Muwekma Ohlone Tribe v. Salazar

Decision Date28 September 2011
Docket NumberCivil Action No. 03–1231 (RBW).
Citation813 F.Supp.2d 170
PartiesMUWEKMA OHLONE TRIBE, Plaintiff, v. Ken SALAZAR, Secretary of the Interior, et al.,1 Defendants.
CourtU.S. District Court — District of Columbia

OPINION TEXT STARTS HERE

Colin Cloud Hampson, Sonosky, Chambers, Sachse, Endreson & Perry, LLP, San Diego, CA, Harry R. Sachse, Sonosky, Chambers, Sachse, Endreson & Perry, LLP, Washington, DC, for Plaintiff.
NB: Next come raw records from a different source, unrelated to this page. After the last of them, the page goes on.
Calculated properties

orthorhombic Cl$_4$CsKPd (space group Pmmm, orthorhombic) (ε$_{biax}$ = +1.5% in the (001) plane) was studied in r2SCAN meta-GGA, where its cell length a equals 4.366 Å, its b-axis lattice constant equals 7.148 Å, its unit-cell parameter c equals 7.654 Å, its mass per unit volume equals 2.921 g/cm3, its average distance from each atom to its closest neighbor equals 2.637 Å and its shortest Pd–neighbor distance in the first coordination shell equals 2.323 Å.

Within r2SCAN+rVV10, monoclinic ordered Sn$_{0.25}$Ge$_{0.75}$Se$_{0.75}$Te$_{0.25}$ (space group Pm, monoclinic) is found to have a cell length a of 4.726 Å, a b-axis lattice constant of 3.948 Å, a unit-cell parameter c of 11.13 Å, a mass per unit volume of 5.608 g/cm3, an average distance from each atom to its closest neighbor of 2.618 Å and an interaxial angle β in the conventional cell of 90.52 degrees.

Within r2SCAN meta-GGA, tetragonal Ga$_2$InP$_3$ (space group I-4m2, tetragonal) (ε$_{biax}$ = -2.4% in the (001) plane) is found to have a cell length a of 3.855 Å, a unit-cell parameter c of 17.26 Å, a mass per unit volume of 4.495 g/cm3, an average distance from each atom to its closest neighbor of 2.380 Å, a shortest In–neighbor distance in the first coordination shell of 2.508 Å and a longest In bond length in the first coordination shell of 2.508 Å.

LaGa2Al2 (space group Fmmm) was studied in DFT (PBEsol), where its cell length a equals 5.975 Å, its b-axis lattice constant equals 5.979 Å, its unit-cell parameter c equals 11.11 Å, its mass per unit volume equals 5.564 g/cm3, its average distance from each atom to its closest neighbor equals 2.691 Å and its avg. distance from Ga to its 5 NNs equals 2.585 Å.

tetragonal AlCuPt$_2$ (space group I4/mmm, tetragonal) was studied in r2SCAN meta-GGA, where its cell length a equals 4.001 Å, its unit-cell parameter c equals 6.876 Å, its mass per unit volume equals 14.50 g/cm3 and its average distance from each atom to its closest neighbor equals 2.638 Å.

CoO$_2$Pd delafossite (ε$_{biax}$ = +2.4% in the (0001) plane) was studied in r2SCAN meta-GGA, where its cell length a equals 2.893 Å, its unit-cell parameter c equals 17.56 Å, its mass per unit volume equals 7.722 g/cm3, its average distance from each atom to its closest neighbor equals 1.933 Å, its shortest O–neighbor distance in the first coordination shell equals 1.913 Å and its longest O bond length in the first coordination shell equals 1.995 Å. Experimentally, unstrained CoO2Pd (3R delafossite, R-3m) has a = 2.83, c = 17.73 Å (300 K).

orthorhombic LuO$_3$ (space group Cmcm, orthorhombic) (ε$_{biax}$ = +2% in the (001) plane) was studied in r2SCAN meta-GGA, where its cell length a equals 3.935 Å, its b-axis lattice constant equals 13.24 Å, its unit-cell parameter c equals 3.541 Å, its mass per unit volume equals 8.028 g/cm3, its average distance from each atom to its closest neighbor equals 1.756 Å and its shortest Lu–neighbor distance in the first coordination shell equals 2.185 Å.

tetragonal CdS$_2$SeZn$_2$ (space group I-4m2, tetragonal) (at 1 gigapascals) was studied in r2SCAN meta-GGA, where its cell length a equals 3.954 Å, its unit-cell parameter c equals 17.01 Å, its mass per unit volume equals 4.825 g/cm3, its average distance from each atom to its closest neighbor equals 2.391 Å, its shortest Se–neighbor distance in the first coordination shell equals 2.434 Å and its longest Se bond length in the first coordination shell equals 2.434 Å.

Ti2Ag (space group I4/mmm) was studied in r2SCAN meta-GGA, where its cell length a equals 2.930 Å, its unit-cell parameter c equals 11.94 Å, its mass per unit volume equals 6.600 g/cm3 and its average distance from each atom to its closest neighbor equals 2.830 Å. Experimentally, it has a = 2.95 Å (MoSi2 type (C11b)).

Within HSE06 hybrid DFT, monoclinic Cd$_5$MgS$_4$Te$_2$ (space group Cm, monoclinic) is found to have a cell length a of 15.90 Å, a b-axis lattice constant of 4.305 Å, a unit-cell parameter c of 10.21 Å, a mass per unit volume of 4.780 g/cm3, an average distance from each atom to its closest neighbor of 2.587 Å and an interaxial angle β in the conventional cell of 105.3 degrees.

orthorhombic Ir$_5$Mo (space group Cmmm, orthorhombic) (at 8 gigapascals) was studied in r2SCAN meta-GGA, where its cell length a equals 3.833 Å, its b-axis lattice constant equals 11.45 Å, its unit-cell parameter c equals 3.846 Å, its mass per unit volume equals 20.79 g/cm3, its average distance from each atom to its closest neighbor equals 2.673 Å and its shortest Ir–neighbor distance in the first coordination shell equals 2.659 Å.

Within DFT (PBEsol), monoclinic CMo (space group P2$_1$/m, monoclinic) is found to have a cell length a of 3.008 Å, a b-axis lattice constant of 2.974 Å, a unit-cell parameter c of 5.067 Å, a mass per unit volume of 8.297 g/cm3, an average distance from each atom to its closest neighbor of 2.120 Å and an avg. distance from Mo to its 5 NNs of 2.125 Å. Experimentally, CMo (hexagonal close-packed) has a density of 8.88 g/cm³ (theoretical density).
DFT results

With r2SCAN, we obtain for Ir2La2P3Pt2 (I-4m2, tetragonal) a La 5d contribution to N(EF) in states per eV per La atom of 0.66, a La 4f contribution to N(EF) in states per eV per La atom of 0.092, an Ir 5d contribution to N(EF) in states per eV per Ir atom of 0.35, a Pt 5d contribution to N(EF) in states per eV per Pt atom of 0.25 and a P 3p contribution to N(EF) in states per eV per P atom of 0.25.
With r2SCAN, we obtain for AuIr2Zr2 (P4/mbm, tetragonal) a Zr 4d contribution to N(EF) in states per eV per Zr atom of 0.70, an Ir 5d contribution to N(EF) in states per eV per Ir atom of 0.31 and an Au 5d contribution to N(EF) in states per eV per Au atom of 0.058.
Calculations on CuIr2Sc4 (R-3m, rhombohedral) with r2SCAN yield a Sc 3d contribution to N(EF) in states per eV per Sc atom of 0.65, an Ir 5d contribution to N(EF) in states per eV per Ir atom of 0.13 and a Cu 3d contribution to N(EF) in states per eV per Cu atom of 0.095.
Calculations on Al3C4Zr2 (P63/mmc, hexagonal) with r2SCAN yield a Zr 4d contribution to N(EF) in states per eV per Zr atom of 0.30, an Al 3p contribution to N(EF) in states per eV per Al atom of 0.009 and a C 2p contribution to N(EF) in states per eV per C atom of 0.061.
Calculations on Mn5Ta4W (P4/mmm, tetragonal) with r2SCAN yield a Ta 5d contribution to N(EF) in states per eV per Ta atom of 0.17, a W 5d contribution to N(EF) in states per eV per W atom of 0.41 and a Mn 3d contribution to N(EF) in states per eV per Mn atom of 0.28.
With r²SCAN+rVV10, we obtain for Bi2NSr4 (Cmmm, orthorhombic) a Sr 4d contribution to N(EF) in states per eV per Sr atom of 0.22, a Bi 6s contribution to N(EF) in states per eV per Bi atom of 0.029, a Bi 6p contribution to N(EF) in states per eV per Bi atom of 1.10 and a N 2p contribution to N(EF) in states per eV per N atom of 0.50.
With r2SCAN, we obtain for Mn3Pd4Pt (Cmmm, orthorhombic) a Mn 3d contribution to N(EF) in states per eV per Mn atom of 0.19, a Pd 4d contribution to N(EF) in states per eV per Pd atom of 0.23 and a Pt 5d contribution to N(EF) in states per eV per Pt atom of 0.52.
With r2SCAN, we obtain for Fe6Ni5Pt (Cmmm, orthorhombic) a Fe 3d contribution to N(EF) in states per eV per Fe atom of 0.64, a Ni 3d contribution to N(EF) in states per eV per Ni atom of 0.39 and a Pt 5d contribution to N(EF) in states per eV per Pt atom of 0.22.
Calculations on Sc6FeS2 (P-62m) with r2SCAN yield a Sc 3d contribution to N(EF) in states per eV per Sc atom of 1.03, a Fe 3d contribution to N(EF) in states per eV per Fe atom of 0.55 and a S 3p contribution to N(EF) in states per eV per S atom of 0.039.
Calculations on GeTe8V4 (F-43m, cubic) with r²SCAN+rVV10 yield a Ge 4s contribution to N(EF) in states per eV per Ge atom of 0.17, a Ge 4p contribution to N(EF) in states per eV per Ge atom of 0.41, a V 3d contribution to N(EF) in states per eV per V atom of 2.63, a Te 5s contribution to N(EF) in states per eV per Te atom of 0.030 and a Te 5p contribution to N(EF) in states per eV per Te atom of 0.25.
Calculations on EuIn2 (P63/mmc) with r2SCAN yield a Eu 5d contribution to N(EF) in states per eV per Eu atom of 0.15, a Eu 4f contribution to N(EF) in states per eV per Eu atom of 0.15, an In 5s contribution to N(EF) in states per eV per In atom of 0.006 and an In 5p contribution to N(EF) in states per eV per In atom of 0.068.
Calculations on Fe2NiPd6 (Fmmm, orthorhombic) with r2SCAN yield a Fe 3d contribution to N(EF) in states per eV per Fe atom of 0.38, a Ni 3d contribution to N(EF) in states per eV per Ni atom of 0.85 and a Pd 4d contribution to N(EF) in states per eV per Pd atom of 0.32.
Calculations on InSr4Zn3 (Pmm2, orthorhombic) with r2SCAN yield a Sr 4d contribution to N(EF) in states per eV per Sr atom of 0.90, a Zn 3d contribution to N(EF) in states per eV per Zn atom of 0.006, an In 5s contribution to N(EF) in states per eV per In atom of 0.024 and an In 5p contribution to N(EF) in states per eV per In atom of 0.98.
Calculations on B6Ti4V (Cmmm, orthorhombic) with r2SCAN yield a Ti 3d contribution to N(EF) in states per eV per Ti atom of 0.86, a V 3d contribution to N(EF) in states per eV per V atom of 1.21 and a B 2p contribution to N(EF) in states per eV per B atom of 0.078.
Calculations on FeIr2 (Cm, monoclinic) with r2SCAN yield a Fe 3d contribution to N(EF) in states per eV per Fe atom of 0.47 and an Ir 5d contribution to N(EF) in states per eV per Ir atom of 0.69.
With r2SCAN, we obtain for La2Pd4Sb3Zn (P-4m2, tetragonal) a La 5d contribution to N(EF) in states per eV per La atom of 0.73, a La 4f contribution to N(EF) in states per eV per La atom of 0.11, a Pd 4d contribution to N(EF) in states per eV per Pd atom of 0.21, a Zn 3d contribution to N(EF) in states per eV per Zn atom of 0.007, a Sb 5s contribution to N(EF) in states per eV per Sb atom of 0.027 and a Sb 5p contribution to N(EF) in states per eV per Sb atom of 0.34.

DFT results

amorphous indium gallium zinc oxide with an atomic ratio of In:Ga:Zn = 1:3:6, In atom (with a share of the trapped electrons; neighbours O at 2.09, 2.13, 2.31 and 2.32 Å; nearest metal Zn at 2.60 Å; 4.65 Å from the defect) at interstitial H (charge -1; as a hydroxyl; nearest metals Zn at 2.4 Å, Zn at 2.5 Å, Zn at 2.6 Å, Ga at 2.6 Å and Zn at 3.0 Å) | LAK ΔSCF on r²SCAN geometries (remark: not checked against measurements; a learned potential made the glass; metals trap two of the electrons, and in HSE06 such forms are almost never as stable as charge +1; includes a lasting rearrangement of the glass; without the cell's charged background, about 0.2 eV higher per unit of positive charge) | In 3d core-level shift (CLS) from the mean In binding energy in the pristine film -0.71 eV
amorphous HfO₂ surface with an OH density of 6.7 nm⁻², reaction O-H* + Hf(NMe2)4 → O-Hf(NMe2)3* + HNMe2 (Hf(NMe2)4 = tetrakis(dimethylamido)hafnium) at a full inhibitor layer of methanesulfonic acid (bound by MeSO3H + OH* → CH3SO3* + H2O; 4.2 per nm²), in-plane cell area 1.19 nm², pressure of the gas 10 Pa | transition-state theory on optB88-vdW//r²SCAN+rVV10 (remark: not checked against measurements; a surface atom is drawn up, over an unknown barrier; from a constrained structure, not a true saddle; one patch of a glass that a learned potential made; other bonds change too; the top may be a constrained point on the way into the layer; with estimated vibrations) | log10 of the reverse rate constant in s⁻¹ at 250 °C -2.5
low-density amorphous structure of InGaZnO₄ at 4.75 grams per cubic centimetre, O atom (bonded to 3 In and 1 Ga; 2.75 Å from the defect) at an O vacancy holding one H (charge +1; as H on metal; the missing O was bonded to 3 In; nearest metals In at 2.0 Å, In at 2.2 Å, In at 2.3 Å, Ga at 3.2 Å and Zn at 3.6 Å) | LAK on r²SCAN geometries (remark: such values missed their lab check; a learned potential made the glass) | C_Q (e²qQ/h) of ¹⁷O -0.55 MHz
amorphous In-Ga-Zn oxide (In:Ga:Zn = 2:2:1), In atom (bonded to 6 O at 2.15 to 2.36 Å), defect-free, quenched sample 7 | r2SCAN meta-GGA (remark: such values missed their lab check, which had only other elements; a learned potential made the glass) | ¹¹⁵In NMR quadrupolar coupling parameter C_Q 101 MHz | quadrupole asymmetry parameter η 0.63
clean Mo(110) surface, surface Mo atom (bonded to 10 Mo, and to N of the adsorbate; 0.1 Å above the adsorbate-free surface's top heavy atom; one of 3 alike) beside the adsorbed product of the step NH2* → NH* + H* (earlier: NH2 is adsorbed alone), adsorption density 0.89 nm⁻² | PBEsol ΔSCF on r²SCAN+rVV10 geometries (remark: the product may have lower forms) | molybdenum 3d5/2 electron binding energy below the Fermi level after calibration against a single experimental peak 227.88 eV | Mo 3d5/2 binding energy shift relative to the substrate peak -0.02 eV
theta-Al2O3 (C2/m), interstitial W, in the lowest form on its migration path | HSE06 hybrid DFT (remark: a rival form or path lies close; the supercell may bias an open shell's anisotropy; not checked against measurements) | minimum principal component of the elastic dipole tensor, charge state +2, Fermi level at the valence band maximum (positive for expansion) 19.3 eV | intermediate principal value of the elastic dipole tensor (positive = expansive) for charge state +2, Fermi level at the VBM 28.7 eV | largest principal value of the elastic dipole tensor in charge state +2 with the Fermi level at the VBM (positive for lattice expansion) 34.2 eV
Y atom dissolved interstitially in amorphous WN, atom relaxed after insertion at the largest voids, unweighted mean over sites | r2SCAN meta-GGA (remark: not checked against measurements; a learned potential made the glass; the glass settled further at some sites) | solution energy with bulk yttrium as the reference state -2.83 eV
intermediate of the gas-phase protolysis Ru(EtCp)(dmpd) + HI → Ru(EtCp)I + Hdmpd, singlet, whose only reacting bonds are the old Ru-C and the new H-C; Hdmpd: 2,4-dimethyl-1,3-pentadiene, dmpd: 2,4-dimethylpentadienyl | ωB97M-V//ωB97X-D3(BJ) (remark: not checked against measurements) | 298 K enthalpy referenced to the isolated reactants -8.3 kJ mol⁻¹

Joseph N. Watson, Sara E. Costello, U.S. Department of Justice, Washington, DC, for Defendants.

MEMORANDUM OPINION

REGGIE B. WALTON, District Judge.

The Muwekma Ohlone Tribe (the Muwekma), the plaintiff in this civil case, brings this action under the United States Constitution and the Administrative Procedure Act (“APA”), 5 U.S.C. §§ 554, 701–706 (2006), seeking review of the “Final Determination Against Federal Acknowledgment of the Muwekma Ohlone Tribe” (Final Determination), 67 Fed. Reg. 58, 631 (2002), issued by the Department of the Interior (“DOI” or “the Department”), which declined to grant federal recognition to the Muwekma as a Native American tribe under the acknowledgment criteria of 25 C.F.R. § 83 (2006) (Part 83). Complaint (“Compl.”) ¶ 1. Currently before the Court are the parties' cross-motions for summary judgment. After careful consideration of the parties' submissions and all documents and exhibits presented with those filings,2 the Court concludes for the following reasons that it must deny the plaintiff's motion for summary judgment and grant the defendants' cross-motion for summary judgment.

I. Background
A. Regulatory Framework

“The question of whether a Native American Group constitutes an Indian tribe is one of immense significance in federal Indian law.” H.R. Rep. 103–781, P.L. 103–454, Federally Recognized Indian Tribe List Act of 1994, 1994 U.S.C.C.A.N. 3768, 1994 WL 542741. This is because federal recognition of a Native American group as a tribe “is a prerequisite to the protection, services, and benefits” provided by the Federal government to Indian tribes, as well as the “immunities and privileges available to other federally acknowledged Indian tribes by virtue of their government-to-government relationship with the United States.” 25 C.F.R. § 83.2. Pursuant to statutorily delegated authority, the Department is empowered with the authority to determine which currently unrecognized Native American groups meet the criteria for federal recognition. 25 U.S.C. §§ 2, 9 (2006); see also James v. HHS, 824 F.2d 1132, 1137 (D.C.Cir.1987) (stating that Congress has specifically authorized the Executive Branch to prescribe regulations concerning Indian affairs and relations. The purpose of the regulatory scheme is to ... determine which Indian groups exist as tribes” (citations omitted)).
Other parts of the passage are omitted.